WHAT IS EXPECTED: In the entries below, which lines run from the one containing "## Hf on Ga's" to the one containing "charge +2: 2400 1/cm"? Copy exactly those lines, ends included, and no others.
[THE DATA — start]
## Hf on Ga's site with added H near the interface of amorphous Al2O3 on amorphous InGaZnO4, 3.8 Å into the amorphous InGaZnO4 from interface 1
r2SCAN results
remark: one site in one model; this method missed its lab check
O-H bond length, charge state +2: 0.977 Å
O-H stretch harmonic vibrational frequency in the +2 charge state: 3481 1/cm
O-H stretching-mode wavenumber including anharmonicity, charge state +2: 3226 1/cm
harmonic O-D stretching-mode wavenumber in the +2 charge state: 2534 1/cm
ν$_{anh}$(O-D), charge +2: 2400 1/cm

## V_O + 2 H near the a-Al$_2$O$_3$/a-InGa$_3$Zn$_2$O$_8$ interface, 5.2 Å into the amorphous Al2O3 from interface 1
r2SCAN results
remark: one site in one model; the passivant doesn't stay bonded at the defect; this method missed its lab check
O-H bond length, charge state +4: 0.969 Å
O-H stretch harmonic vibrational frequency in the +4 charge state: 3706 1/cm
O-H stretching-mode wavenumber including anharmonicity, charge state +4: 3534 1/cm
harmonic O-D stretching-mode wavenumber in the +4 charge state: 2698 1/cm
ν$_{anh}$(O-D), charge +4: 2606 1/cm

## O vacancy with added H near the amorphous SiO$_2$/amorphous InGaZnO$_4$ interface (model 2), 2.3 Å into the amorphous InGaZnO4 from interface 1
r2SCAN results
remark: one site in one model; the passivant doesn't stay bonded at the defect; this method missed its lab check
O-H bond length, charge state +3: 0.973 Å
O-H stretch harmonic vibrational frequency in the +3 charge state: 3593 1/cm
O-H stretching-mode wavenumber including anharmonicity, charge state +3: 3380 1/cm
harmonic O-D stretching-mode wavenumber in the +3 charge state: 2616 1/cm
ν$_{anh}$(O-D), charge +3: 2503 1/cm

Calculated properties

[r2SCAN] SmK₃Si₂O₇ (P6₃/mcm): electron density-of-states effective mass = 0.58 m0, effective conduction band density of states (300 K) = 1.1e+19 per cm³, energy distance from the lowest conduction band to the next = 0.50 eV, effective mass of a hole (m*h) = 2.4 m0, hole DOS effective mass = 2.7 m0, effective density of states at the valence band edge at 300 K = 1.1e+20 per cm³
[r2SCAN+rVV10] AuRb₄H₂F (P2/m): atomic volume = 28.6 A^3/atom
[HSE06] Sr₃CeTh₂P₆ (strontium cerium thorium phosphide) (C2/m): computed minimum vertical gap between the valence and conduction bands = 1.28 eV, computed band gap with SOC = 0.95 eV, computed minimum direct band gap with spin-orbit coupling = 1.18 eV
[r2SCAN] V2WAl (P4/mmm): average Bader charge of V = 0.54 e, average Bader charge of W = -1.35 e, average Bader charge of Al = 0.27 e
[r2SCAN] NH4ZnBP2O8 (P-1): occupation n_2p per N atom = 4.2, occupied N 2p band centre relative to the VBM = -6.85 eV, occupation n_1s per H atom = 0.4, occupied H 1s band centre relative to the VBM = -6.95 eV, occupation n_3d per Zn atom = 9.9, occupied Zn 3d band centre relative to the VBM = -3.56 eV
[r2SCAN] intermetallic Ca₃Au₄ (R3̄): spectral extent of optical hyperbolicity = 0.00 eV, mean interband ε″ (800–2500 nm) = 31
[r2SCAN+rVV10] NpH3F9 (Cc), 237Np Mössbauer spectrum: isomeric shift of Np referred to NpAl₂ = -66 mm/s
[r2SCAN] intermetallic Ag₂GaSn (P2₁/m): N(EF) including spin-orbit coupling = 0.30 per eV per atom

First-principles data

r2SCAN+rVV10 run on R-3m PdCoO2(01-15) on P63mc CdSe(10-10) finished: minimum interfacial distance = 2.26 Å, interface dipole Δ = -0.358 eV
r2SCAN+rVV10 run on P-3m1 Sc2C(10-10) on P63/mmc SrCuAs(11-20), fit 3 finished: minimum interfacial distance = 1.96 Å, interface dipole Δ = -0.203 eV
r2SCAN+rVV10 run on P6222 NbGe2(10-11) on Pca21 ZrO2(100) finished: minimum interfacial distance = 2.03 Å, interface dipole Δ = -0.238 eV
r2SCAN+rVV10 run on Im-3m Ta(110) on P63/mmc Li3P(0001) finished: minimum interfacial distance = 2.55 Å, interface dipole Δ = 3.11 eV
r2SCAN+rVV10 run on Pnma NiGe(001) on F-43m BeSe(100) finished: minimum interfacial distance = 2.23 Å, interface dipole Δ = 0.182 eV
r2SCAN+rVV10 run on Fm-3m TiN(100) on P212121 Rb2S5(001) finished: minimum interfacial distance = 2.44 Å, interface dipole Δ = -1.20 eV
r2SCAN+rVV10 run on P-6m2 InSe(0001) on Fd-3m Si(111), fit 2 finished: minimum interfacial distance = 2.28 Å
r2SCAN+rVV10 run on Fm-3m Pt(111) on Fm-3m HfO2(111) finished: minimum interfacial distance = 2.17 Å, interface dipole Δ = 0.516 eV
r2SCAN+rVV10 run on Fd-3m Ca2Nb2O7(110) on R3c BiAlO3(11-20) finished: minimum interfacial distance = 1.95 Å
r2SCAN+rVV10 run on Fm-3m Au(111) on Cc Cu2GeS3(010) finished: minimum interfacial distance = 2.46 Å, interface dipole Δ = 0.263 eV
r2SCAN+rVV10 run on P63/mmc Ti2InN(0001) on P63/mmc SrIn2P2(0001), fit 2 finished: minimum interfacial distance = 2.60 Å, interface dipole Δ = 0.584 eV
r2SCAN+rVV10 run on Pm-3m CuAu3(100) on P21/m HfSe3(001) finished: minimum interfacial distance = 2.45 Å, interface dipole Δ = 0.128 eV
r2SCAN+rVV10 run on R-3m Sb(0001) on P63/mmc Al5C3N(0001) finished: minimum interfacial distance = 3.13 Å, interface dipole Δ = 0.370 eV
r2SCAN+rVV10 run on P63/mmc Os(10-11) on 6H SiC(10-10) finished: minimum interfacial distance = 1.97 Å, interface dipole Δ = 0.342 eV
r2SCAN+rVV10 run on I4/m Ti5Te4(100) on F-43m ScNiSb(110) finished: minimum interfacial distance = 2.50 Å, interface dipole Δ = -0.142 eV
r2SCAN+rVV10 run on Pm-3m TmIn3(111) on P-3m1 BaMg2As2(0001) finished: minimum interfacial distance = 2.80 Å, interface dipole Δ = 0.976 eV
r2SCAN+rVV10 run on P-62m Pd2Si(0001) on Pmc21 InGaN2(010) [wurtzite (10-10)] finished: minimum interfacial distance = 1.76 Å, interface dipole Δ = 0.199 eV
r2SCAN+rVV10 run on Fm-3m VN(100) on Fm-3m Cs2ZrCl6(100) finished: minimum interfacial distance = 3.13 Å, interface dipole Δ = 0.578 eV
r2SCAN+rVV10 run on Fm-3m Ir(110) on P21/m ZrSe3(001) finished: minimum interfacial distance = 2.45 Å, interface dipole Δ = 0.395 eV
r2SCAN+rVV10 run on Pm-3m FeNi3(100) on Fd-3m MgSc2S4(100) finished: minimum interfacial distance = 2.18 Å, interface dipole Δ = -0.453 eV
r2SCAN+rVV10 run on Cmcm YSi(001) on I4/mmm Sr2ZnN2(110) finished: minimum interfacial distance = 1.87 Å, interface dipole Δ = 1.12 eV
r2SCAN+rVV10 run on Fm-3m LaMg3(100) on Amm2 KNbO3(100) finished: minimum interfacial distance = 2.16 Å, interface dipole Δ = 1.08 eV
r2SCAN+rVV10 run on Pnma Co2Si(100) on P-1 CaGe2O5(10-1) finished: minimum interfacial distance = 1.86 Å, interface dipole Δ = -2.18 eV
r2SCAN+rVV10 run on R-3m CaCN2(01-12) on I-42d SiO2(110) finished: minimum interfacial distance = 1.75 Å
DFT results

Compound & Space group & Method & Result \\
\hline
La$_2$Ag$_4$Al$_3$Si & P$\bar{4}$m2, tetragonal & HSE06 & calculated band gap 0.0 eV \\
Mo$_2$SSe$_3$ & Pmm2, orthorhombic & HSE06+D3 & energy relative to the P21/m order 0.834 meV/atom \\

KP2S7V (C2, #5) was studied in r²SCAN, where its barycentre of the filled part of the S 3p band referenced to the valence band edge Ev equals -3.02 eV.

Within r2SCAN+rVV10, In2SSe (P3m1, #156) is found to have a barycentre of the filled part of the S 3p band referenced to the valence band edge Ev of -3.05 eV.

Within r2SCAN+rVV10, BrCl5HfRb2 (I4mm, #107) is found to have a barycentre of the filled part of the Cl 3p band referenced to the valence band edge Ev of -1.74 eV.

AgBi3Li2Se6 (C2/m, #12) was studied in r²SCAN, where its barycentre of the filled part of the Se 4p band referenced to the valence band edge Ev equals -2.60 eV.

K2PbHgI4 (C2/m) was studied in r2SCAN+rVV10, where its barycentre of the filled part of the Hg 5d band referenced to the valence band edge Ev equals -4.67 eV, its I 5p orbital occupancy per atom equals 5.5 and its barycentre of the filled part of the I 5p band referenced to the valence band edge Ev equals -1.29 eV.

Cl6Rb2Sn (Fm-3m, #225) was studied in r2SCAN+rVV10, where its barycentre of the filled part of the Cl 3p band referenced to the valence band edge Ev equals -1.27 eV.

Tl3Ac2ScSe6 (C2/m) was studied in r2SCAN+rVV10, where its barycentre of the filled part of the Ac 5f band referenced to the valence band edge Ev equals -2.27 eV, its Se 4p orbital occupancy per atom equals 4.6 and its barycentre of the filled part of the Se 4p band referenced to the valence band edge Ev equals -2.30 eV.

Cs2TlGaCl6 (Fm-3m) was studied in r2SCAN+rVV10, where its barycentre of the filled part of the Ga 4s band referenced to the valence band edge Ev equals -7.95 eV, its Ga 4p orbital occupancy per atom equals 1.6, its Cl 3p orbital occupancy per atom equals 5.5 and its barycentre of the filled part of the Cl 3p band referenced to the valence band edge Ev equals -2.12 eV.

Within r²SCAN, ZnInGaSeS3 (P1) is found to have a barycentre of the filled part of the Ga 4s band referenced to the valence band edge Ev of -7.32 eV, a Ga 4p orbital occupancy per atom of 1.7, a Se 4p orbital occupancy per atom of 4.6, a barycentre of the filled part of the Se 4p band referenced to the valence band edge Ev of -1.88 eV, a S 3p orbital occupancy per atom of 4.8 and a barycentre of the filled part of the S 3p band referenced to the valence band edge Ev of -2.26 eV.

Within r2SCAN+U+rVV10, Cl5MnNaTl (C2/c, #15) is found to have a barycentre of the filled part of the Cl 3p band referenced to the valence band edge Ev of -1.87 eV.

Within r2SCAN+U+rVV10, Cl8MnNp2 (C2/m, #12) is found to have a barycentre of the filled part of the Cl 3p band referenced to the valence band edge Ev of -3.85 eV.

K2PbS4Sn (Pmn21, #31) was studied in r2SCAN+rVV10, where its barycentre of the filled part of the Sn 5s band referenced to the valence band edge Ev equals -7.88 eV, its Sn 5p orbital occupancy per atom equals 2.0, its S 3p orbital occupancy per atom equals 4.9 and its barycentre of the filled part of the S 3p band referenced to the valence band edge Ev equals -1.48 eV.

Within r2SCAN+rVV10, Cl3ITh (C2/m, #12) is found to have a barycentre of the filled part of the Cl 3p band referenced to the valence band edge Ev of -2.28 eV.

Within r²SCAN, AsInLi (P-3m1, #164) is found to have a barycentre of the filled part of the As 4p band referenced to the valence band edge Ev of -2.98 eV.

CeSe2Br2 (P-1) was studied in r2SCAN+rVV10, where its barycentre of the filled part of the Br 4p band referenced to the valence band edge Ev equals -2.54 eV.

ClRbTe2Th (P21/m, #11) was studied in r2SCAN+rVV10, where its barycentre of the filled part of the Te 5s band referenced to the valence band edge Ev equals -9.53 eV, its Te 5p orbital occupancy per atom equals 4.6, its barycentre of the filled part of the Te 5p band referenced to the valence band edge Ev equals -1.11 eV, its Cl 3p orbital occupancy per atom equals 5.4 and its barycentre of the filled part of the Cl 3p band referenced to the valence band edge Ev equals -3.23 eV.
[THE DATA — finish]
[THE DATA — start]
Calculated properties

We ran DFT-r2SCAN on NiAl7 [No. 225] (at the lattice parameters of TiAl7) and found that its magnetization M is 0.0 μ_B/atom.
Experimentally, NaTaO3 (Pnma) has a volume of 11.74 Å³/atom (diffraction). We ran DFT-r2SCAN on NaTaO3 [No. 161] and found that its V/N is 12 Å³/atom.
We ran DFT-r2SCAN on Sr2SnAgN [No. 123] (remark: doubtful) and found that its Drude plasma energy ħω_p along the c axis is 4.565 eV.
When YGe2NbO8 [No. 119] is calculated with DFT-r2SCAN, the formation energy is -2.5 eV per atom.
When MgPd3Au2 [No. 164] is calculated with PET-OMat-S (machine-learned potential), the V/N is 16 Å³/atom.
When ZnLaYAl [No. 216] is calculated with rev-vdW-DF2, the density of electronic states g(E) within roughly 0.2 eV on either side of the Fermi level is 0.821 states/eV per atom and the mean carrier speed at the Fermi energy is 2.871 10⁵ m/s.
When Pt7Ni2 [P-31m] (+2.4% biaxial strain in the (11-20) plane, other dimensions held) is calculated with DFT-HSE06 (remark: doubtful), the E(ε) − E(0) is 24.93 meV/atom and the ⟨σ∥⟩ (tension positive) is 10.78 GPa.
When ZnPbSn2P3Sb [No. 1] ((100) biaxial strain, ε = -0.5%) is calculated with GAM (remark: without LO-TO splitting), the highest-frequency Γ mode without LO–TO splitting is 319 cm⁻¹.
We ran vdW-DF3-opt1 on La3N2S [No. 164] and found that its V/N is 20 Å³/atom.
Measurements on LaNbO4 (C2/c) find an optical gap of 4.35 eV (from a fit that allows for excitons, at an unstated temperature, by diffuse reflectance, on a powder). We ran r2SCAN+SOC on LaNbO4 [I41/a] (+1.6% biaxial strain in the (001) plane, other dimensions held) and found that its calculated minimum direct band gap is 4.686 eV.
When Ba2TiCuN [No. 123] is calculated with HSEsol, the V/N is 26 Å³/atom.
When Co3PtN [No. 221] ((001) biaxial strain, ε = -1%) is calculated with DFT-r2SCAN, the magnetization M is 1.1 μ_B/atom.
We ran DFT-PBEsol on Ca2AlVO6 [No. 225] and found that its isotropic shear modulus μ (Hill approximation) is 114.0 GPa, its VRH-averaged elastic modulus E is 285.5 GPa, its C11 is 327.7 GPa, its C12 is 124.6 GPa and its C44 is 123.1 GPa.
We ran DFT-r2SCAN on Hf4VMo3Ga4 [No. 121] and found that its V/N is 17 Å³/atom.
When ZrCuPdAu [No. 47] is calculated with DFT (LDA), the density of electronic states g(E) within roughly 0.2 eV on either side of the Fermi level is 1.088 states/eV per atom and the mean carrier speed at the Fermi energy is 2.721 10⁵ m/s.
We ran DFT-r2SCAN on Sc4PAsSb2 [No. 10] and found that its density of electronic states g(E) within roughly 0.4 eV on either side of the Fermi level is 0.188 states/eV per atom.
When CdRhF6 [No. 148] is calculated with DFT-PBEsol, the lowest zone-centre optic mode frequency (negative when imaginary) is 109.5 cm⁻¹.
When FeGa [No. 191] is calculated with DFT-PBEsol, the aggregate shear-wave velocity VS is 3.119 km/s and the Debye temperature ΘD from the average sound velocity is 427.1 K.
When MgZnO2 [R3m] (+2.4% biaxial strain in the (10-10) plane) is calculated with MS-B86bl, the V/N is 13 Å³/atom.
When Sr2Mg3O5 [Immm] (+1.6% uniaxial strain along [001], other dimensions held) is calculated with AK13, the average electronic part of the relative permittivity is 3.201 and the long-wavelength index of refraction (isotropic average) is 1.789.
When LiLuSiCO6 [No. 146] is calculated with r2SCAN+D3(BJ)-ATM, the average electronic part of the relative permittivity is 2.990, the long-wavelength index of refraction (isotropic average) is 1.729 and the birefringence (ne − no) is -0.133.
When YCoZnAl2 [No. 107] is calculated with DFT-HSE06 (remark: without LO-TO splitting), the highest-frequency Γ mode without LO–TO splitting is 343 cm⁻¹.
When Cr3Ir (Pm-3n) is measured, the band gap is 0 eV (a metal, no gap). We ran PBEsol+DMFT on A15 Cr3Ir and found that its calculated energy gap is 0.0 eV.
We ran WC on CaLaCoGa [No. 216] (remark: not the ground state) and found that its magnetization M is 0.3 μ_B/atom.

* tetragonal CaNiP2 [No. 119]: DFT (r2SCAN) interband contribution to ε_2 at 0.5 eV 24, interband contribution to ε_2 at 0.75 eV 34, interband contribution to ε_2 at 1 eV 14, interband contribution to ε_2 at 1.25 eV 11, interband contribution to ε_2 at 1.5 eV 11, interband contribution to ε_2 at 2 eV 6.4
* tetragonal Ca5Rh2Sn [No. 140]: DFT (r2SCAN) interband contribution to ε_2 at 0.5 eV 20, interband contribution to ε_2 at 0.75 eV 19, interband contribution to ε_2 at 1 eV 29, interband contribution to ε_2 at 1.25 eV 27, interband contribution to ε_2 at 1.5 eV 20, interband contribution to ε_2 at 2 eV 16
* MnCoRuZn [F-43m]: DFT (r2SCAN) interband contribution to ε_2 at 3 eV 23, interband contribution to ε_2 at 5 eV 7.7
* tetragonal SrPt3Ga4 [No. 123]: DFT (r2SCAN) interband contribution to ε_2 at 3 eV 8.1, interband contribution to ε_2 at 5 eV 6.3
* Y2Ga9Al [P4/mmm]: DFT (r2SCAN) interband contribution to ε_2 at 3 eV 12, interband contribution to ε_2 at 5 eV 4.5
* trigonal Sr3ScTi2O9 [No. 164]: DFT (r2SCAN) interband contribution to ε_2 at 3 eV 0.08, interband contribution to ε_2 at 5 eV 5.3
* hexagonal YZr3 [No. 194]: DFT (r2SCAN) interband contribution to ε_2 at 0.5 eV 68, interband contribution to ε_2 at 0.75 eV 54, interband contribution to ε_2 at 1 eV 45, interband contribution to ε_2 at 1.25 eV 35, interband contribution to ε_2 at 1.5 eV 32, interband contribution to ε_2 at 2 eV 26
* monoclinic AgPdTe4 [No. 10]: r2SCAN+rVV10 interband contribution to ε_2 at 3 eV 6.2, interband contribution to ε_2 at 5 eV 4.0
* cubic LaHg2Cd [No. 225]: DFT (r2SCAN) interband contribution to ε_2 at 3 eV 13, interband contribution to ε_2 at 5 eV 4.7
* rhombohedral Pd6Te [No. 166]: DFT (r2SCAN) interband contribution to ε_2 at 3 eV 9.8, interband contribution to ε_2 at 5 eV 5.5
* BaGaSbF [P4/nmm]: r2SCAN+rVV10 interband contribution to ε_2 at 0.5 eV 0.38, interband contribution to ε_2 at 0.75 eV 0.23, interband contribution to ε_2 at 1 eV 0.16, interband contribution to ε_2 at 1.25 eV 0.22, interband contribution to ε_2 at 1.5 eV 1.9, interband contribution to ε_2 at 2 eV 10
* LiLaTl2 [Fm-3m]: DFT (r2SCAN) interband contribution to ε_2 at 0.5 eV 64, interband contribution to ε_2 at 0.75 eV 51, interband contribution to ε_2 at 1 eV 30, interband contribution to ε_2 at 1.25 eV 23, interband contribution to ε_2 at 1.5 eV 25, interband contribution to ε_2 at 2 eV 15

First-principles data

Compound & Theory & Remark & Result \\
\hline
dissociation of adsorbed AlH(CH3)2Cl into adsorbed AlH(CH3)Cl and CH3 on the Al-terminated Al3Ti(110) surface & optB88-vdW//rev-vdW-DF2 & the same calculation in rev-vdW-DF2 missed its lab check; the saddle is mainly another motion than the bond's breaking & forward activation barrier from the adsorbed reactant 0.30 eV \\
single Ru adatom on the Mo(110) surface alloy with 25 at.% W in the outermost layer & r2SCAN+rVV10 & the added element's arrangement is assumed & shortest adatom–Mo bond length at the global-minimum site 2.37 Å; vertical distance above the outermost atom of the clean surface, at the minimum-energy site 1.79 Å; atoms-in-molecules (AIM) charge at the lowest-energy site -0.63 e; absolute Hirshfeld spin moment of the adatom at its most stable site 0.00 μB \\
[THE DATA — finish]
REPLY TO THE TASK:
## Hf on Ga's site with added H near the interface of amorphous Al2O3 on amorphous InGaZnO4, 3.8 Å into the amorphous InGaZnO4 from interface 1
r2SCAN results
remark: one site in one model; this method missed its lab check
O-H bond length, charge state +2: 0.977 Å
O-H stretch harmonic vibrational frequency in the +2 charge state: 3481 1/cm
O-H stretching-mode wavenumber including anharmonicity, charge state +2: 3226 1/cm
harmonic O-D stretching-mode wavenumber in the +2 charge state: 2534 1/cm
ν$_{anh}$(O-D), charge +2: 2400 1/cm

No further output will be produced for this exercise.